Quite often, people will upgrade, patch critical envs or even run manual commands by ssh. As we know, changes bring instability. Some may even cause frustrating issues or strange behaviors. If we can have a detail list of all previous changes, the trouble shooting might be easier. But how we can achieve that?
Changes happen in below typical ways:
- By infrastructure code, such as chef, puppet. Provisioning a new env, or push latest update, etc.
- SSH commands. People may login and change directly.
- Through application’s GUI dashboard.
We can maintain a document and ask everyone to update it whenever he/she makes any changes to prod env. Yes, it is possible. However most likely, we will only get a misleading and outdated list.
Let’s divide and conquer the problem case by case.

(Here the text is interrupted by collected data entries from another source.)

Relaxed structures from a DFT study of these cases:
- cleavage on the (111) plane of Au (Fm-3m)
- the (111) surface of Au (Fm-3m); cut between atomic planes 2.38 Å apart

They can include metastable forms, forms that only their symmetry keeps from distorting, and reference structures, such as a clean host or a free molecule. Many lattices were held, and may come from another functional. Learned potentials proposed many of the starting structures, and made any amorphous part.

A slab (7 Au atoms), relaxed in r2SCAN with the first atom held:
7
Lattice="2.9168 0 0 1.4584 2.5261 0 0 0 26.8" pbc="T T F"
Au 1.461 0.843 13.395
Au 1.461 0.843 6.248
Au 2.919 1.685 8.653
Au 0.002 0.001 11.019
Au 2.919 1.685 15.771
Au 0.002 0.001 18.136
Au 1.461 0.843 20.542

Relaxed structures from a DFT study of interstitial H next to interstitial H in Cu2O (Pn-3m)

They can include metastable forms, forms that only their symmetry keeps from distorting, and reference structures, such as a clean host or a free molecule. Many lattices were held, and may come from another functional. Learned potentials proposed many of the starting structures, and made any amorphous part.

A supercell with the defect (80 Cu, 2 H and 40 O atoms), relaxed in r2SCAN:
122
Lattice="-8.494 4.247 8.494 8.494 -8.494 4.247 8.494 4.247 8.494" pbc="T T T"
Cu 2.141 -0.01 2.222
O 3.161 -1.093 3.31
Cu 6.423 -6.303 4.227
Cu 2.009 -2.277 4.152
Cu 4.245 -4.182 4.295
Cu 4.234 0.024 4.312
Cu 2.151 2.084 4.321
Cu 0.115 -0.028 4.355
O -3.13 1.052 5.334
O 5.324 1.105 5.336
O 5.171 -3.041 5.429
O 1.195 0.978 5.446
Cu 3.583 -2.464 6.273
Cu 8.493 -6.341 6.368
Cu 6.268 -4.166 6.386
Cu 8.45 -2.12 6.404
Cu -2.044 -0.017 6.369
Cu 6.46 0.095 6.378
Cu -4.222 2.106 6.375
Cu 0.032 2.065 6.37
Cu 4.334 2.264 6.378
Cu 2.497 0.233 6.533
H 2.162 -1.838 6.643
O -1.118 3.153 7.308
O 7.36 -5.285 7.363
O -0.953 -1.1 7.386
O -5.316 3.164 7.408
O 7.428 -1.026 7.473
O 3.272 3.293 7.488
O 3.848 -0.506 7.637
Cu 1.831 -2.601 7.959
H 3.395 -1.148 8.225
Cu 4.109 -4.256 8.401
Cu 8.476 -4.275 8.423
Cu -0.038 4.183 8.384
Cu 6.36 -6.364 8.47
Cu 6.396 -2.152 8.508
Cu 10.663 -2.134 8.473
Cu 0.079 -0.016 8.459
Cu 8.528 0.01 8.516
Cu -2.137 2.136 8.455
Cu 2.182 2.215 8.517
Cu -4.285 4.214 8.511
Cu 6.62 2.448 8.596
Cu 4.754 0.601 8.75
O 9.616 -3.272 9.466
O 1.043 -3.237 9.52
O 5.209 -3.204 9.455
O 1.115 1.085 9.512
O -3.192 1.136 9.582
O 9.578 1.069 9.588
O 5.706 1.589 9.943
Cu 6.282 -4.29 10.499
Cu 8.459 -2.282 10.487
Cu 0.025 -2.108 10.547
Cu 2.12 -4.271 10.588
Cu 10.678 -4.237 10.612
Cu 4.229 -2.171 10.618
Cu 12.768 -2.076 10.606
Cu -2.116 0.047 10.595
Cu 10.652 -0.004 10.632
Cu 2.13 0.051 10.637
Cu -0.003 2.081 10.588
Cu 2.03 4.253 10.608
Cu 6.462 0.095 10.708
Cu -4.26 2.154 10.687
Cu 8.568 2.179 10.67
Cu -2.158 4.179 10.65
Cu 6.498 4.36 10.698
Cu 4.314 2.387 10.828
O 7.288 -1.325 11.522
O 3.187 -1.06 11.646
O -1.031 -1.036 11.603
O 11.724 -1.046 11.712
O -1.093 3.089 11.677
O 7.51 3.238 11.76
O 3.042 3.282 11.793
Cu 8.346 -0.251 12.568
Cu 0.116 -4.15 12.722
Cu 6.265 -2.27 12.711
Cu 10.619 -2.153 12.693
Cu -0.009 -0.002 12.723
Cu 4.222 0.011 12.723
Cu 2.066 6.272 12.728
Cu 12.829 -4.13 12.78
Cu 2.161 -2.104 12.762
Cu 2.04 2.127 12.805
Cu -2.219 2.159 12.805
Cu 6.401 2.173 12.792
Cu -0.06 4.169 12.752
Cu 4.199 4.29 12.82
O 9.362 0.847 13.599
O 9.512 -3.245 13.691
O 13.918 -3.107 13.848
O 5.286 1.072 13.778
O 1.017 5.222 13.811
O 1.142 -3.153 13.878
O 5.243 -3.247 13.876
O 1.002 1.033 13.851
Cu 10.439 -0.257 14.674
Cu 8.353 1.955 14.71
Cu 8.448 -2.191 14.772
Cu 6.336 -0.026 14.819
Cu 0.021 6.389 14.818
Cu 4.212 -2.141 14.918
Cu 12.75 -2.125 14.867
Cu 2.089 -0.022 14.891
Cu 4.255 2.134 14.869
Cu 2.121 4.23 14.896
O 7.411 -1.111 15.848
O -0.929 7.605 15.814
O 11.561 -1.153 15.871
O 3.15 -1.069 15.966
O 3.232 3.213 15.951
Cu 6.354 -2.131 16.948
Cu 6.407 2.153 16.934
Cu 8.428 -0.081 16.996
Cu 4.234 0.022 16.977
Cu 4.273 4.287 17.019
Cu 2.136 6.357 16.991
O 5.3 1.129 17.987
Cu 6.412 0.101 19.029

For case #1, we usually use a configuration management tool to manage envs. The tool will help us to automatically check the status and make proper changes. So the tool should be aware of all the changes it makes. Fortunately modern tools like Chef, puppet provide us this facility.

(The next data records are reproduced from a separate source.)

Relaxed surfaces of Y3AlO6 (Cmc21)

Miller indices refer to the conventional cell with roughly a = 8.8 Å, b = 11.0 Å, c = 5.4 Å. A slab's termination, or an adsorbate's site, needn't be the most stable one. Unless it was free, the lattice is the bulk crystal's, which may come from another functional.

A (221) slab (8 Al, 48 O and 24 Y atoms), relaxed in r2SCAN with the first 35 atoms held:
80
Lattice="7.0688 0 0 1.569 12.7353 0 0 0 26.3107" pbc="T T F"
O 7.424 10.172 11.02
Al 5.998 11.229 11
O 0.747 0.361 11.142
Y 4.464 5.053 11.066
Y 6.294 8.094 11.287
Y 6.177 1.867 11.512
O 4.709 10.109 11.502
Y 2.344 10.993 11.73
O 4.595 0.04 11.838
Y 0.891 4.888 11.765
Al 2.64 7.528 11.805
Y 2.605 1.299 11.951
O 4.171 3.081 12.144
O 6.05 6.061 12.179
O 1.019 2.73 12.408
O 2.897 5.966 12.608
O 2.474 8.93 12.865
O 6.322 8.43 13.446
O 3.929 12.023 13.475
O 8.283 11.611 13.732
O 5.855 1.939 13.918
Al 4.429 2.997 13.898
O 0.747 4.864 14.04
Y 4.464 9.555 13.964
Y 6.294 12.597 14.185
O 3.14 1.876 14.4
Y 6.177 6.369 14.41
Y 0.775 2.76 14.628
O 4.595 4.543 14.736
Y 7.96 9.39 14.663
Al 2.64 12.03 14.703
Y 2.605 5.802 14.849
O 4.171 7.584 15.042
O 6.05 10.564 15.077
O 1.019 7.232 15.306
O 7.904 12.069 7.679
O 4.228 2.787 7.783
O 1.156 2.601 7.968
O 7.462 5.785 7.954
O 2.428 8.58 8.177
Y 4.587 0.558 8.284
Y 6.295 3.614 8.337
Al 6.096 6.734 8.293
O 4.69 5.811 8.531
Al 2.716 2.96 8.732
O 6.17 8.394 8.746
Y 7.866 10.128 8.651
Y 2.368 6.49 8.804
Y 0.843 0.453 8.927
Y 4.144 9.471 9.241
O 5.695 11.259 9.212
O 6.085 1.528 9.322
O 2.638 10.973 9.496
O 2.874 1.358 9.591
O 2.571 4.413 9.796
O 6.32 3.975 10.425
O 3.952 7.567 10.571
O 1.247 7.114 10.717
O 2.864 10.439 15.415
O 0.901 0.682 15.721
O 4.766 0.22 16.266
O 2.317 3.828 16.279
O 6.655 3.394 16.442
O 5.822 6.49 16.773
Al 4.387 7.549 16.822
Y 2.875 1.281 17.1
Y 4.709 4.376 17.072
O 3.093 6.387 17.136
O 7.879 9.292 17.062
Y 6.173 10.906 17.33
Y 6.36 1.205 17.532
Al 1.005 3.765 17.539
Y 7.923 7.037 17.488
O 4.461 9.102 17.594
Y 2.678 10.564 17.662
O 4.294 11.971 17.86
O 4.535 2.452 17.952
O 1.186 2.158 18.22
O 8.018 11.843 18.187
O 0.642 5.173 18.424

Then we can find the update history and detail change list in /root/chefupdate/*.txt
For case #2, people run commands directly in servers: 1. check service status. 2. stop/start service 3. edit config files 4. install/remove packages. This is certainly not recommended, since it’s hard for us to track and audit the changes. However it will keep happening in the near future, since old habits die hard. And it’s usually faster, for urgent issues.

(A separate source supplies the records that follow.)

Relaxed crystal structures

Be3Se2S (Cmc21), relaxed in r2SCAN+rVV10:
{"group": "Cmc2_1", "cell": {"a": 10.685, "b": 6.166, "c": 5.874}, "sites": [["Be", "4a", 0, 0.154, 0.008], ["Be", "8b", 0.1601, 0.3264, 0.4908], ["Se", "8b", 0.1649, 0.3317, 0.87], ["S", "4a", 0, 0.1626, 0.3711]]}

Li2CuI3 (Cmc21), relaxed in r2SCAN+rVV10:
{"group": "Cmc2_1", "cell": {"a": 13.211, "b": 7.622, "c": 7.183}, "sites": [["Cu", "4a", 0, 0.1616, 0], ["Li", "8b", 0.165, 0.3315, 0.497], ["I", "8b", 0.1604, 0.3269, 0.8783], ["I", "4a", 0, 0.1541, 0.3617]]}

Li3I2Br (Cmc21), relaxed in r2SCAN+rVV10:
{"group": "Cmc2_1", "cell": {"a": 13.201, "b": 7.554, "c": 7.067}, "sites": [["Li", "4a", 0, 0.1443, 0.01], ["Li", "8b", 0.1564, 0.3244, 0.4769], ["I", "8b", 0.1633, 0.3267, 0.8667], ["Br", "4a", 0, 0.1621, 0.3675]]}

GaAl2N3 (Cmc21), relaxed in r2SCAN+rVV10:
{"group": "Cmc2_1", "cell": {"a": 9.378, "b": 5.413, "c": 5.049}, "sites": [["Ga", "4a", 0, 0.1689, 0], ["Al", "8b", 0.1678, 0.3342, 0.4996], ["N", "8b", 0.1709, 0.3376, 0.8748], ["N", "4a", 0, 0.1747, 0.3874]]}

Zn2BeS3 (Cmc21), relaxed in r2SCAN+rVV10:
{"group": "Cmc2_1", "cell": {"a": 10.997, "b": 6.354, "c": 6.017}, "sites": [["Be", "4a", 0, 0.1591, 0], ["Zn", "8b", 0.1627, 0.3299, 0.5029], ["S", "8b", 0.1554, 0.3212, 0.8884], ["S", "4a", 0, 0.1434, 0.3547]]}

ZnBe2SeS2 (Cmc21), relaxed in r2SCAN+rVV10:
{"group": "Cmc2_1", "cell": {"a": 10.903, "b": 6.236, "c": 5.908}, "sites": [["Zn", "4a", 0, 0.1853, 0], ["Be", "8b", 0.1769, 0.3431, 0.5177], ["S", "8b", 0.1816, 0.3457, 0.8784], ["Se", "4a", 0, 0.1948, 0.4091]]}

CdBe2S3 (Cmc21), relaxed in r2SCAN+rVV10:
{"group": "Cmc2_1", "cell": {"a": 10.974, "b": 6.341, "c": 5.93}, "sites": [["Cd", "4a", 0, 0.1783, 0], ["Be", "8b", 0.173, 0.3413, 0.5069], ["S", "8b", 0.1923, 0.3559, 0.8639], ["S", "4a", 0, 0.2157, 0.4256]]}

Zn2BeS3 (Cc), relaxed in r2SCAN+rVV10:
{"group": "Cc", "cell": {"a": 6.35, "b": 11.053, "c": 6.337, "beta": 109.04}, "sites": [["Be", "4a", 0, 0.0791, 0], ["Zn", "4a", 0.0002, 0.4154, -0.0023], ["Zn", "4a", -0.0022, 0.7548, -0.0023], ["S", "4a", 0.3514, 0.0844, 0.1118], ["S", "4a", 0.3875, 0.4283, 0.1417], ["S", "4a", 0.3813, 0.7364, 0.1126]]}

Zn2BeS3 (Cc), relaxed in r2SCAN+rVV10:
{"group": "Cc", "cell": {"a": 11.004, "b": 6.352, "c": 7.032, "beta": 121.04}, "sites": [["Be", "4a", 0, 0.9222, 0], ["Zn", "4a", 0.3335, 0.915, 0.0093], ["Zn", "4a", 0.6675, 0.9131, -0.0072], ["S", "4a", 0.111, 0.9304, 0.3603], ["S", "4a", 0.4632, 0.8945, 0.3927], ["S", "4a", 0.8049, 0.924, 0.3754]]}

Though we can’t forbide people to take this short cut, it doesn’t mean we can’t do anything. For example, we can provide a shell runner with a wrapper. Then ask people to use this tool, whenever they want to run commands. Personally I think it’s a bit over-killing and hard to enforce. So I choose another method. Enable people to run shell commands from Jenkins Jobs. From Jenkins history in GUI, we can easily dig out what commands people have issued and input/output of the commands. Meanwhile we can gradually revoke ssh priviledge from the team.
For case #3, currently I don’t have good solutions, just expecting the application will write critical audit log messges.
As a conclusion, we’d better use automation tools like case 1 as much as possible. Thus we can track all changes automatically without extra effort. Definitely it’s hard to keep all unexpected changes under control. And it will be a long battle. What is your experience and thinking, my friend?